## [THE TASK]
Please answer these questions about the kernel mailing list message, one answer a line:
1. Who sent the message?
2. During which call does the race lead to a kernel crash?
3. What does the fix elevate to keep exit_mmap from executing until process_mrelease is finished?

## [DOCUMENT SEGMENT]
=== Section Start ===

All of lore.kernel.org
 help / color / mirror / Atom feed
From: Michal Hocko <mhocko@suse.com>
To: Suren Baghdasaryan <surenb@google.com>
Cc: akpm@linux-foundation.org, rientjes@google.com,
	willy@infradead.org, hannes@cmpxchg.org, guro@fb.com,
	riel@surriel.com, minchan@kernel.org, christian@brauner.io,
	hch@infradead.org, oleg@redhat.com, david@redhat.com,
	jannh@google.com, shakeelb@google.com, luto@kernel.org,
	christian.brauner@ubuntu.com, fweimer@redhat.com,
	jengelh@inai.de, linux-api@vger.kernel.org, linux-mm@kvack.org,
	linux-kernel@vger.kernel.org, kernel-team@android.com
Subject: Re: [PATCH 1/1] mm: prevent a race between process_mrelease and exit_mmap
Date: Fri, 22 Oct 2021 10:03:29 +0200	[thread overview]
Message-ID: <YXJwUUPjfg9wV6MQ@dhcp22.suse.cz> (raw)
In-Reply-To: <20211022014658.263508-1-surenb@google.com>

On Thu 21-10-21 18:46:58, Suren Baghdasaryan wrote:
> Race between process_mrelease and exit_mmap, where free_pgtables is
> called while __oom_reap_task_mm is in progress, leads to kernel crash
> during pte_offset_map_lock call. oom-reaper avoids this race by setting
> MMF_OOM_VICTIM flag and causing exit_mmap to take and release
> mmap_write_lock, blocking it until oom-reaper releases mmap_read_lock.
> Reusing MMF_OOM_VICTIM for process_mrelease would be the simplest way to
> fix this race, however that would be considered a hack. Fix this race
> by elevating mm->mm_users and preventing exit_mmap from executing until
> process_mrelease is finished. Patch slightly refactors the code to adapt
> for a possible mmget_not_zero failure.
> This fix has considerable negative impact on process_mrelease performance
> and will likely need later optimization.

=== Section End ===

## [SUPPLIED MATERIAL]
=== Section Start ===

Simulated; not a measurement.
{"material": "amorphous Si₇₆H₂₄ at 2.129 g/cm³", "nominal_atomic_percent": {"H": 24.0, "Si": 76.0}, "how_its_cells_were_made": "Learned potentials (NEPs) cooled 6 melts of about 118 atoms (starting temperature 1900 to 2200 K) at 4.6 to 290 K/ps, at the stated density. Of several coolings of each, the amorphous one of lowest energy was annealed by the learned potential PET-MAD. The amorphous ones were 6 from NEP89. VASP, in r²SCAN+rVV10 without spin, then relaxed each glass's atoms at 0 K. Springs hindered gas molecules from forming while it was hot. The density is an input. So fast a quench leaves far more dangling bonds than a real film has, and the composition may really crystallise or unmix.", "cells": 6, "density": {"method": "It's an input.", "g_per_cm3": 2.13}, "pressure": {"method": "The static pressure at that density, in r²SCAN+rVV10 by our DFT code.", "known_error": "It was within 1.5 GPa of VASP's in 19 films. It depends on the quench, and isn't a prediction of a deposited film's stress.", "gpa": 1.7}, "thermal_conductivity": {"method": "Calculated by the harmonic theory of Allen and Feldman, in r²SCAN+rVV10 without spin, by our plane-wave PAW DFT code. That relaxed each cell's atoms again at its volume, to 0.003 eV/Å, and found its force constants by perturbation theory, at 500 eV and the k-point (¼, ¼, ¼). They were interpolated to 4×4×4 wavevectors, with the long-ranged forces of the Born charges. Those forces are left out in cells 1, 2 and 3, where the filled and empty levels at that k-point, which may be a defect's, lie within 0.5 eV, and the levels there are smeared by 0.05 eV. A mode's diffusivity sums its couplings to the others by the heat flux, and we gave that sum's delta function a Gaussian's standard deviation of 1.1 to 1.2 meV, which is four spacings of the lower half of the modes. The modes have Bose–Einstein statistics, and the structure is frozen at every temperature. Anharmonicity, the long free paths of sound waves, any electrons' heat and a film's interfaces are left out.", "known_error": "It failed its check, and can read far too low. For 17 films of silicon nitride, silicon and carbon at room temperature, it gave a median 0.7 of the measured value, and 0.4 to 1.0 for eight in ten. It told them apart no better than one constant does. Hydrogenated silicon came out at a third of the measured value, and a bulk diamond-like carbon at under a tenth. Three carbon films read 0.8 to 1.5 at room temperature, and 0.4 to 0.9 at 100 K.", "numerical_tests": "In tests on ten networks' cells, more k-points moved the value at 300 K by 1% or less, and the Born charges' forces by up to 3%. Twice the atoms raised silicon's by 11%. VASP's force constants, with our own sum, agreed within about 1% in one cell.", "cautions": ["Some of these results are doubtful; see the notes after them."], "at_300_k_w_per_m_k": 0.586, "its_standard_error_over_the_cells": 0.01, "by_cell_at_300_k_w_per_m_k": {"1": 0.579, "2": 0.541, "3": 0.608, "4": 0.581, "5": 0.625, "6": 0.58}, "thermal_diffusivity_at_300_k_mm2_per_s": 0.341, "by_temperature_w_per_m_k": {"100 K": 0.364, "150 K": 0.466, "200 K": 0.526, "250 K": 0.562, "300 K": 0.586, "400 K": 0.612, "500 K": 0.625, "600 K": 0.633}, "notes_on_the_results": {"cautions": ["In cells 1, 3, 4, 5 and 6, halving or doubling the Gaussian changes the value at 100 K by 10 to 14%."]}}, "minimum_thermal_conductivity": {"method": "Cahill and Pohl's formula, for comparison, with the speeds of sound from Voigt's averages of VASP's r²SCAN+rVV10 elastic constants. For those a learned potential proposed how the ions follow a strain.", "known_error": "For 17 films, the value at 300 K was a median 0.75 of the measured one, and 0.55 to 1.5 for eight in ten. It told them apart no better than one constant does.", "longitudinal_and_transverse_speeds_km_per_s": [7.09, 4.1], "at_300_k_w_per_m_k": 1.1, "at_high_temperature_w_per_m_k": 1.3}, "thermodynamics": {"method": "Our harmonic sums over the same r²SCAN+rVV10 modes of our DFT code, at constant volume.", "known_error": "They weren't checked against measurements. They leave out anharmonicity, expansion, the glass transition and the configurational entropy.", "heat_capacity_j_per_g_k": {"100 K": 0.313, "150 K": 0.489, "200 K": 0.629, "250 K": 0.733, "300 K": 0.808, "400 K": 0.903, "500 K": 0.96, "600 K": 0.998}, "vibrational_entropy_at_300_k_j_per_k_and_mole_of_atoms": 17.3, "zero_point_energy_mev_per_atom": 94.2}, "vibrations": {"method": "Our sums over the same harmonic r²SCAN+rVV10 modes and Allen–Feldman diffusivities of our DFT code, with the cells pooled. A participation ratio is 1 where all atoms share a mode's energy equally.", "known_error": "They weren't checked against measurements. In four cells of various glasses, VASP's wavenumbers agreed within about 5 cm⁻¹ (root mean square). So small a cell describes the lowest band poorly, and overstates a localised mode's participation ratio.", "columns": ["per cent of the modes", "their mean diffusivity in mm²/s", "per cent of the conductivity at 300 K", "their mean participation ratio at Γ", "per cent of the infrared intensity at Γ, by the Born charges of cells 4, 5 and 6"], "by_wavenumber_per_cm": {"0 to 100": [4.6, 1.166, 22.5, 0.39, 0.8], "100 to 200": [22.8, 0.482, 44.3, 0.44, 2.5], "200 to 300": [9.0, 0.402, 13.5, 0.33, 1.6], "300 to 400": [12.5, 0.261, 10.9, 0.35, 2.2], "400 to 500": [21.2, 0.114, 7.1, 0.3, 3.4], "500 to 600": [10.5, 0.044, 1.1, 0.12, 13.6], "600 to 700": [7.4, 0.039, 0.6, 0.06, 30.3], "700 to 800": [2.3, 0.013, 0.1, 0.03, 7.9], "800 to 900": [1.1, 0.005, 0.0, 0.02, 4.7], "900 to 1000": [0.4, 0.001, 0.0, 0.02, 0.7], "1500 to 1600": [0.1, 0.0, 0.0, 0.01, 0.0], "2000 to 2100": [1.4, 0.001, 0.0, 0.01, 7.0], "2100 to 2200": [5.4, 0.004, 0.0, 0.02, 18.4], "2200 to 2300": [1.0, 0.003, 0.0, 0.01, 2.4]}}, "dielectric_response": {"method": "Perturbation theory in r²SCAN+rVV10 by our DFT code, on a shifted 2×2×2 mesh, with the ions' part from the harmonic modes at Γ. One soft mode can dominate that part in a cell, so these are medians over cells 4, 5 and 6.", "known_error": "These weren't checked against measurements, and defect levels in a quenched cell's gap can inflate them. In 16 cells the electronic constant was a median 7% above that of a method in VASP, and the static one 11%.", "electronic_dielectric_constant": 14.0, "static_dielectric_constant": 15.4, "mean_born_charges_e": {"H": -0.66, "Si": 0.21}}, "run_times": ["r²SCAN+rVV10 relaxation, perturbation theory and Allen–Feldman sums in our DFT code, 3 runs (117 atoms): 1,532 to 1,915 s each on 16 vCPUs (AMD EPYC).", "r²SCAN+rVV10 relaxation, perturbation theory with a field and Allen–Feldman sums in our DFT code, 3 runs (117 to 123 atoms): 1,575 to 1,972 s each on 16 vCPUs (AMD EPYC)."]}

=== Section End ===

## [ANSWER TO THIS TASK]
1. Michal Hocko
2. pte_offset_map_lock
3. mm->mm_users